The following is an extract from boxing writer and regular Ireland’s Own contributor Thomas Myler’s new book, Fight Nights – Stateside Scraps, Scrapes and Scuffles.

Whenever Jack Doyle stepped through the ropes, you could bet with a fair amount of confidence that the fight would not last the scheduled distance, win or lose. Only one of his 23 fights went all the way. The handsome 6ft 5ins heavyweight from Cobh, Co. Cork had a mighty wallop in his right hand and when it landed, it was usually goodnight for the opponent. If it didn’t, it was so often goodnight for Jack.

Doyle was billed variously as the ‘Gorgeous Gael’ and the ‘Punching Playboy’ and it is generally agreed that had he paid more attention to the rigours of training and taken his boxing more seriously, he ‘coulda been a contender,’ – as Marlon Brando’s character put it in the movie On The Waterfront.

Jack also had a fine tenor voice and did concert tours here and in the UK but it is as a boxer he will be best remembered. At the height of his popularity in the 1930s, he garnered more space in newspapers and magazines than many world champions of the time, even if the coverage was often more about his antics outside the ring than performances inside it.

Doyle’s big problem was that he liked wine, women and song a bit too much. He was probably the original Irish hell-raiser long before the likes of Richard Harris and Peter O’Toole. He once had three chauffeurs, 25 Savile Row suits and dined on caviar washed down with the finest champagne. Society women attended Doyle’s big fights and movie actresses fell for him. It was often said he must have kissed the Blarney Stone in his native Cork for his chat-up lines.

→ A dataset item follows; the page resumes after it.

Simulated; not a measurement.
{"formula": "TeO2", "space_group": "P4_12_12", "property": "point defect", "of": {"defect": "F on O's site"}, "method": {"name": "r²SCAN supercell at one k-point, searched from several starting structures in PBEsol, corrected for its size, and set against HSE06's band edges, with the energies of the states that are stable or nearly so from a larger supercell of 96 atoms", "program": "VASP 6.6.1, with our DFT code for the band edges and the permittivity, and pydefect 0.10.1 for the correction", "known_error": "Twenty donors' levels were 0.15 eV from measured ones on average, but the seven deeper than 0.1 eV were 0.4 off and the worst 1.4; formation energies were 0.5 eV off for Schottky and Frenkel pairs, nearly all in halides, and a like calculation of neutral oxygen vacancies was 0.8 eV off; those tests had no larger supercell."}, "notes": ["The remaining notes are on the crystal's structure and ground state.", "The gap in r²SCAN is typically 20 to 30% too narrow, by our tests."], "caution": "Some of these results are doubtful; see the notes after them.", "structure": {"cell": {"a": 4.845, "c": 7.704}, "sites": [["Te", "4a", 0.0299, 0.0299, 0], ["O", "8b", 0.1389, 0.262, 0.184]], "relaxed_in": "r²SCAN", "starting_structure": "a calculated one from the Materials Project"}, "values": {"host_band_gap_eV": 4.16, "stable_charges": [1, -1], "transition_levels": [{"charges": "+1/-1", "above_valence_band_eV": 2.83, "below_conduction_band_eV": 1.33}], "formation_energy_with_fermi_level_at_valence_band_top_eV": {"+1": -1.72, "0": 1.33, "-1": 3.94}, "formation_energy_with_fermi_level_in_mid_gap_eV": 0.36, "growth_for_these_energies": {"favours_the_defect": "most", "chemical_potentials_from_elements_at_0_K_eV": {"F": -2.91, "O": -1.58}, "in_equilibrium_with": ["elemental Te", "solid Te₂O₃F₂ from the Materials Project"]}, "capture_of_a_carrier": {"charge_before": -1, "captures": "hole", "zero_phonon_line_eV": 2.62, "relaxation_energy_eV": 0.96, "mean_phonon_energy_meV": 45, "huang_rhys_factor": null, "classical_barrier_to_nonradiative_capture_eV": 0.71, "emission_peak_if_radiative_eV": 1.65, "emission_width_at_300_K_eV": 0.59}}, "ground_state": {"method": "r²SCAN", "program": "our DFT code", "energy_above_hull_meV_per_atom": 0, "magnetic_order": "none"}, "notes_on_the_results": {"notes": ["Charges from +1 to −1 were calculated, in a supercell of 48 atoms whose images lie 9.7 Å apart. There, at one mean-value k-point, away from Γ, VASP relaxed 20 defect structures with PBEsol, and then, with r²SCAN, the best at each charge that the defect held. A relaxation stops, often at its first step in the second functional, once it is predicted to gain under 4 meV more in the first or 8 meV in the second, and that gain is counted. One that runs out of steps may have up to 50 meV left. The size correction (after Kumagai and Oba) uses a static permittivity of 20 to 24 by axis. Each of two sites of O had its own search through the charges. The numbers here are for the site O, on which the defect costs least in r²SCAN, to within 0.05 eV, at a charge of −1.", "Aligned by the mean electrostatic potential, HSE06's valence-band top lies 0.50 eV below r²SCAN's, and its conduction-band bottom 0.25 eV above r²SCAN's, whose gap is 3.40 eV with the supercell's settings. These values leave out spin–orbit coupling, which narrows the ground state's gap by 0.09 eV. Unless it is said below, a deep level stays put while those edges move, so its depth changes by that edge's shift.", "With r²SCAN, VASP also relaxed the states that are stable or nearly so in a larger supercell, of 96 atoms whose images lie 12.4 Å apart, and corrected them likewise. That changed their energies by +0.03 eV at +1, +0.01 eV at 0 and +0.01 eV at −1. The results include those changes, while the structures, the relaxation that follows a capture and any other state's energy are the first cell's. Counting from the valence-band top, the first cell alone gave (+1/−1) at 2.84 eV.", "The level (+1/−1) takes more than one electron at once (negative U), and there the charge 0 lies 0.21 eV higher.", "At a charge of +1, it has 1 Te at 1.97 Å, where O had 2 Te at 1.88 to 2.13 Å (of which 1 Te is now 2.51 Å away). At a charge of −1, it has 3 Te at 2.25 to 2.69 Å and 2 O at 2.51 to 2.74 Å, where O had 2 Te at 1.88 to 2.13 Å and 2 O at 2.70 to 2.93 Å, and lies 1.1 Å off the site.", "At a charge of −1 the defect can capture a hole from the valence-band top, which frees 2.62 eV. The atoms then move, by 6.0 amu^½ Å in mass-weighted distance, and give 0.96 eV to phonons, so the emission peaks at 1.65 eV. Of that relaxation, 0.31 eV is the correction for the cell's size, mostly for the ions' polarisation beyond it. The motion and its forces are only those within the cell. By the forces that set off that motion, the phonons' mean energy is 45 meV, and so the Huang–Rhys factor is 21. That makes the band 0.49 eV wide at half its height in the cold, and 0.59 eV at 300 K. The two states' parabolas cross 0.71 eV up, which is the classical barrier to capture without light. Any error in HSE06's gap passes into these energies. This capture is at the level (0/−1), 2.62 eV above the valence-band top and 1.54 eV below the conduction-band bottom. That isn't among the levels above, since the state at a charge of 0 misses being stable by 0.21 eV where it comes nearest. In that state, with one unpaired electron and 64% of the atoms' spin on one Te, it has 1 Te at 2.11 Å and 1 O at 2.56 Å, where O had 2 Te at 1.88 to 2.13 Å and 1 O at 2.70 Å (of which 1 Te is now 2.62 Å away), and lies 0.6 Å off the site. Stiff modes rule the phonons' mean energy, and far softer ones the atoms' motion, so that Huang–Rhys factor can't be trusted. In our tests in GaN, this method's emission peaks were 0.15 to 0.9 eV too low.", "The levels on the other site are only for information, and are from r²SCAN's energies in the first supercell, counted from HSE06's valence-band top. On O it costs 0.01 eV more in mid-gap, and has (+1/−1) at 2.85 eV.", "F₂ and O₂ are taken as no richer than at 1000 K and 1 bar, and all else is at 0 K. With the Fermi level less than 1.72 eV above the valence-band top, or less than 0.21 eV below the conduction-band bottom, its energy is below zero, so it would form until it had pushed the Fermi level back.", "Only the nearest neighbours are listed, so longer bonds may be left out. HSE06 often makes so wide a gap too narrow, by a few tenths of an eV or, in the widest, by over 2 eV, so levels may lie further from one edge or both than is given, and one just inside the true gap may be missed. The edges' error also passes into the formation energies of charged states, and of those with a shallow or localised carrier.", "Another form of this crystal is 1 meV per atom lower, so this one may be unstable to a distortion that this supercell can't hold.", "The remaining notes are on the crystal's structure and ground state.", "The crystal's relaxation began in space group P2_12_12_1 with 12 atoms in the primitive cell, and ended within 0.03 Å of the higher symmetry of space group P4_12_12."]}, "run_times": {"this_property": ["Our DFT code, r²SCAN single point, 2 runs (12 atoms): 14 s (75 k-points) and 18 s (216 k-points) on 4 vCPUs (AMD EPYC).", "Our DFT code, HSE06 single point with band energies (12 atoms, 32 k-points, bands at 3 k-points): 34 s on 16 vCPUs (AMD EPYC).", "Our DFT code, r²SCAN single point with band energies (12 atoms, 96 k-points, bands at 4 k-points): 7 s on 4 vCPUs (AMD EPYC).", "Our DFT code, r²SCAN DFPT Γ-point phonons, permittivity and Born charges with their ground state (12 atoms, 75 k-points, further k-points of its own for the field's response): 28 s on 16 vCPUs (AMD EPYC).", "pydefect, finite-size charge corrections, 21 runs: 2 to 3 s each on 4 vCPUs (AMD EPYC), summing to 51 s.", "Its runs, timed or not, include those on the perfect crystal, and any on an element, but not those behind its hull of competing phases."]}}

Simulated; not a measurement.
{"formula": "Tc3Se4I", "space_group": "P2_1/c", "property": "self-trapping of a carrier as a small polaron", "of": {"carrier": "hole"}, "method": {"name": "r²SCAN+rVV10 supercell at one k-point, searched from several distortions in PBEsol, with the carrier's self-interaction avoided by taking its energy from an orbital of the distorted, neutral cell and its forces from a run with a twentieth of it", "program": "VASP 6.6.1, with our DFT code for the permittivities", "known_error": "In 34 cases in oxides and halides, of which only three were free holes, it agreed with measurement on whether a carrier traps itself."}, "notes": ["Only a few of the crystal's bonds and sites were distorted, so a trap elsewhere isn't ruled out.", "The values leave out spin–orbit coupling.", "The remaining notes are on the crystal's structure and ground state.", "With spin–orbit coupling a gap in r²SCAN+rVV10 is usually too narrow, so it needn't be nearer the real one than the gap without."], "caution": "The crystal's structure or ground state is in some doubt; see the notes after the results.", "structure": {"cell": {"a": 6.585, "b": 12.039, "c": 11.313, "beta": 115.6}, "sites": [["Tc", "4e", 0.0355, 0.1422, 0.4492], ["Tc", "4e", 0.0412, 0.0564, 0.6606], ["Tc", "4e", 0.3027, 0.5227, 0.0614], ["Se", "4e", 0.2215, 0.7102, 0.9584], ["Se", "4e", 0.2679, 0.0662, 0.3412], ["Se", "4e", 0.2996, 0.6029, 0.2634], ["Se", "4e", 0.3679, 0.1637, 0.6675], ["I", "4e", 0.112, 0.1335, 0.9084]], "relaxed_in": "r²SCAN+rVV10", "starting_structure": "a calculated one from the Materials Project"}, "values": {"trapping_energy_eV": 0.0}, "ground_state": {"method": "r²SCAN+rVV10", "program": "our DFT code", "energy_above_hull_meV_per_atom": 0, "magnetic_order": "none"}, "notes_on_the_results": {"notes": ["The supercell has 64 atoms, and its images lie 11.3 Å apart. In that cell, at one mean-value k-point, away from Γ, VASP relaxed eight starting distortions with PBEsol, in which none bound the hole, and then the likeliest of them with r²SCAN+rVV10. In r²SCAN+rVV10, at that k-point, the undistorted cell's highest filled orbital is 51% on Se, 35% on Tc and 14% on I, counting only what lies within spheres about the atoms.", "No self-trapped hole was found. From the likeliest starting structure it spread too far to count as localised in both functionals, even when the forces that it exerts on the atoms were artificially increased. So the trapping energy is given as 0. A large polaron, wider than the cell, isn't ruled out.", "A starting distortion around a single atom was calculated for Tc and I, and for no other element. A lower state may have been missed, since the starting structures covered two of the three sites of Tc and none of the four sites of Se.", "The remaining notes are on the crystal's structure and ground state.", "The ground state's band edges weren't searched for again with spin–orbit coupling, so its gap with that may be too wide.", "At its size, the gap in r²SCAN+rVV10 is typically 20 to 40% too narrow, by our tests, and can be under half the real one."]}, "run_times": {"this_property": ["Our DFT code, r²SCAN single point (32 atoms, 12 k-points): 40 s on 4 vCPUs (Intel Xeon).", "Our DFT code, r²SCAN single point (32 atoms, 63 k-points): 25 s on 16 vCPUs (AMD EPYC).", "Our DFT code, r²SCAN single point with band energies, 2 runs (32 atoms, 12 k-points): 15 s (bands at 11 k-points) and 35 s (bands at 48 k-points) on 16 vCPUs (AMD EPYC).", "Our DFT code, r²SCAN DFPT Γ-point phonons, permittivity and Born charges with their ground state (32 atoms, 36 k-points, further k-points of its own for the field's response): 15 min on 16 vCPUs (Intel Xeon)."]}}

I was fortunate enough to have interviewed Jack several times in Dublin and London when working for the Evening Herald, and found him to be a charming and fascinating man who always had a good story to tell, though often embellished, it must be added.
One of six children born to local sailor Michael Doyle and his wife Anastasia, Jack was a strapping six-footer by the time he was 16 and found employment as a bricklayer on a building site to add to the family’s modest income. It was in street fights, mainly against bullies, that he discovered the power in his right hand and felt he might make a good boxer.